Don't Kiss Me, I'm Irish
not everyone with Irish roots celebrates St. Patrick’s Day
Of course, it all starts outside of Shenanigans. As my friend and I are walking home from the UW-Eau Claire campus, a drunken guy in a green top hat stumbles right into us. Why is every bar on Water Street packed on a seemingly normal Wednesday night? When I see a girl in a green dress and a headband with glittery shamrocks dangling off the top of her head, I realize what’s going on. It’s St. Patrick’s Day: National Pretend You’re Irish Day. I’m not trying to be the St. Patrick’s Day Scrooge … at least I hope not. I just never associate Irish heritage with “KISS ME I’M IRISH,” pots o’ gold, “cute” little leprechauns, or binge drinking.
Don’t get me wrong – I have nothing against the Irish. I am Irish. It’s the fact that my family never bought into the St. Patrick’s Day thing. Growing up in the Twin Cities, I felt like I wasn’t a part of my own holiday. In grade school, the “real” Irish kids left school with their parents so they could march in St. Paul’s St. Patrick’s Day parade. Meanwhile, all the “non-Irish” kids – decked out in green shirts and eating shamrock cookies – repeatedly pinched me because I forgot to wear green. Wasn’t I Irish enough to ditch school for the parade? I could have avoided all this if my parents celebrated St. Patrick’s Day like the other “real” Irish kids.
Similar to some Euro-American families, my pride in my heritage has been diluted over the generations. While my mom didn’t care enough to take me to the parade, my Irish “Nana” would have made it a mandatory family event. In fact, if she lived closer, she probably would be leading the parade. She and my grandfather – who incidentally is a potato farmer – always sport matching green outfits on March 17. I wouldn’t be surprised if she is making corned beef and cabbage at this very moment.

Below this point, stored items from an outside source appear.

With r²SCAN, we obtain for the (001) surface of ZrFe2Si2 [I4/mmm] (no spin) a workfunction of 3.3 eV.
With r²SCAN, we obtain for LiHf2Re [Fm-3m] a shear modulus of 44 GPa and a tensile modulus of 121 GPa.
With r²SCAN, we obtain for CuHf4Ru [P4/mmm] an enthalpy of formation of -0.3 eV per atom.
With r²SCAN, we obtain for Ba3O6W [Fm-3m] a magnetization M of 0.0 μB/atom.
With r²SCAN, we obtain for Sr7Mn4O15 [P21/c] a density of 5.26 g/cm^3 and a cohesive energy of 5.37 eV per atom.
Calculations on a brownmillerite In2O5Sr2(010) slab with HSE06, as a correction to r2SCAN+rVV10 (remark: about 1.2 eV less on a face of like energy) yield an ionisation potential at the HSE06 level of 6.22 eV and a depth of the HSE06 conduction band minimum below the vacuum level of 3.90 eV.
With r2SCAN+rVV10, we obtain for Ag2Au3 [P4/m] a density of 15.70 g/cm^3, a ΔE vs. competing phases of 0 meV atom⁻¹, a cohesive energy of 3.63 eV per atom and a density of states at the Fermi level of 0.25 per eV per atom.
With r²SCAN, we obtain for Bi2CdSn [I-42d] an enthalpy of formation of 0.0 eV per atom.
Calculations on the (113) surface of Pd6InBi [P4/mmm] with r²SCAN yield a specific surface energy of 1.3 J/m2.
Calculations on the neutral V(O) defect in brownmillerite GaO5ScSr2 (O-rich) with r²SCAN yield a ΔE_f of 4.6 eV.
With TDDFT on the F centre (PBE0, in an embedded cluster), we obtain for antifluorite K2O a TDDFT ⟨E_abs⟩ of the F center of 2.61 eV, a lowest F-center absorption energy (TDDFT) of 2.61 eV and an energy splitting ΔE of the F center's optical absorption band in TDDFT of 0.00 eV.
With r²SCAN, we obtain for a HgIn4P4S(11-20) slab [R3m] an ionization energy of 5.5 eV.
With derived from a search for surface states (r2SCAN), we obtain for CuCdAlTe3 [C2221] (remark: may differ on a face or cut of like energy) a fraction of the bulk semilocal band gap retained at the surface of 100 %.
Calculations on the (10-2) surface of Sc2Ge2O7 [P21/c] with r²SCAN yield a specific surface energy of 0.9 J/m2.
With r2SCAN+rVV10, we obtain for Cd2PbSm [P4/mmm] a particle elongation (Gibbs–Wulff construction) of 1, a flatness of the Wulff construction of 1.166, a fraction of the Wulff shape covered by the predominant {hkl} family of 29 %, a surface energy weighted by Wulff facet area fractions of 1.01 J/m2, an energy of formation for a particle 5 nanometres in size of -0.250 eV per atom and a sphericity of the Wulff shape of 0.96.
Calculations on afwillite (Ca3Si2O6(OH)2·2H2O) with r2SCAN+rVV10 yield a density of 2.70 g/cm^3, a ΔE vs. competing phases of -6 meV atom⁻¹ and a cohesive energy of 5.19 eV per atom. In experiments on it, the density is 2.647 g/cm³ (afwillite, powder).
With r²SCAN, we obtain for a LaN2Nb(110) slab [Pnma] a workfunction of 2.9 eV.
With G₀W₀@r2SCAN (with r2SCAN's spin-orbit coupling added), we obtain for MgO5Zr2 [Cmcm] a calculated direct QP gap (G₀W₀+SOC) of 7.01 eV and a calculated difference between the direct and fundamental band gaps (G0W0+SOC) of 0.12 eV.
Calculations on an Ag2In2Sr(113) slab [Pnma] with r²SCAN yield a specific surface energy of 0.7 J/m2.
With r2SCAN+rVV10, we obtain for Au2HgSr2 [P4/mbm] an enthalpy of formation of -0.7 eV per atom.
Calculations on YAG (Y3Al5O12) [Ia-3d] with r2SCAN+U ΔSCF yield a Stokes shift of the Ce³⁺ emission of 0.33 eV.
With HSE, we obtain for Sb3Te6Y [P2_1/m] a calculated bandgap of 0.7 eV.
With r²SCAN, we obtain for Pd2ZrGe [P63/mmc] an enthalpy of formation of -0.7 eV per atom.
Calculations on the (001) surface of LiZn2AlSe4 [I-42m] with r²SCAN yield a specific surface energy of 0.6 J/m2.
With r²SCAN, we obtain for AsLaO3 [P2_1/m] a STH binding energy of 0.41 eV.
Calculations on Ca2AlNbO6 [Fm-3m] with HSE yield a calculated min. direct gap of 4.53 eV.
Calculations on a C2SiZr4(023) slab [Cmcm] with r2SCAN+rVV10 yield a workfunction of 3.6 eV.
With r²SCAN, we obtain for the (101) surface of Pd13B2 [P-1] a specific surface energy of 1.7 J/m2.
Calculations on Ba3In2P4 [C2/c] with HSE yield a calculated bandgap of 1.8 eV.
Calculations on a Ba2CoO5Y(10-2) slab [P2_1/c] with r2SCAN+U yield a H adsorption energy at an anion site of -1.68 eV.
Calculations on C2HfNb [R-3m] with GGA-PBEsol yield a shear modulus of 209 GPa and a tensile modulus of 504 GPa.
Calculations on OZr2 [P312] with r2SCAN+rVV10 yield a shear modulus of 86 GPa and a tensile modulus of 220 GPa.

My Irish father has also been diluted. He is a great listener, calm, and doesn’t drink – the exact opposite of what comes to mind when you think of a stereotypical Irishman. Then there’s my sister, who gets annoyed by every negative Irish stereotype and hates when people abbreviate St. Patrick to St. Patty … or worse, St. Paddy. I’m still trying to make sense of where I stand. Being the youngest, I hardly ever question what the family does. I’ve never received the “be proud of the green, white, and orange” talk, and my mother has never made corned beef in her life. St. Patrick’s Day is just another day on the calendar for us.
If there’s one exception to our Irish ambivalence, and one thing we all can agree on, it’s Van Morrison. Van Morrison (from Northern Ireland) is part of our family at this point. His voice is a regular at our family meals, Easter, Christmas, and my parent’s anniversary. In the summer, my mom props the speaker out the kitchen window, so Van can sing to us when we are outside on the back patio. The whole neighborhood is forced to listen to “Moon Dance” while she shouts along to the words. When I was young, I assumed every family listened to Van Morrison all the time. I think my father still assumes this. All I know is that Van Morrison-filled holidays are essentially the only Irish thing about my family.
Almost everyone loves St. Patrick’s Day. For many people, it’s just like UW-EC Homecoming: another reason to go out drinking, but this time with a glittery shamrock headband or a leprechaun green top hat. While the Water Street crowd – Irish and non-Irish alike – will be out drinking green beer, my mom will probably be at home cooking something that isn’t corned beef for my dad. My sister in Chicago will walk by the Chicago River downtown and roll her eyes that it’s dyed green. As for me, I’m still not sure where I will be on March 17. I guarantee you that I do not own a glittery shamrock headband, and I have no plans to drink green beer. I guess my only plan is to try to go the entire day without anyone pinching me.
'I don’t dwell on my Irish heritage on St. Patrick’s Day … or any other day. But whenever I hear “Crazy Love,” I think back to when my sister and I were kids, peaking around the corner to see our Irish parents slow dancing in the kitchen. No green top hats. No glittery shamrock headbands. Just a happy Irish couple and Van the Man singing their song.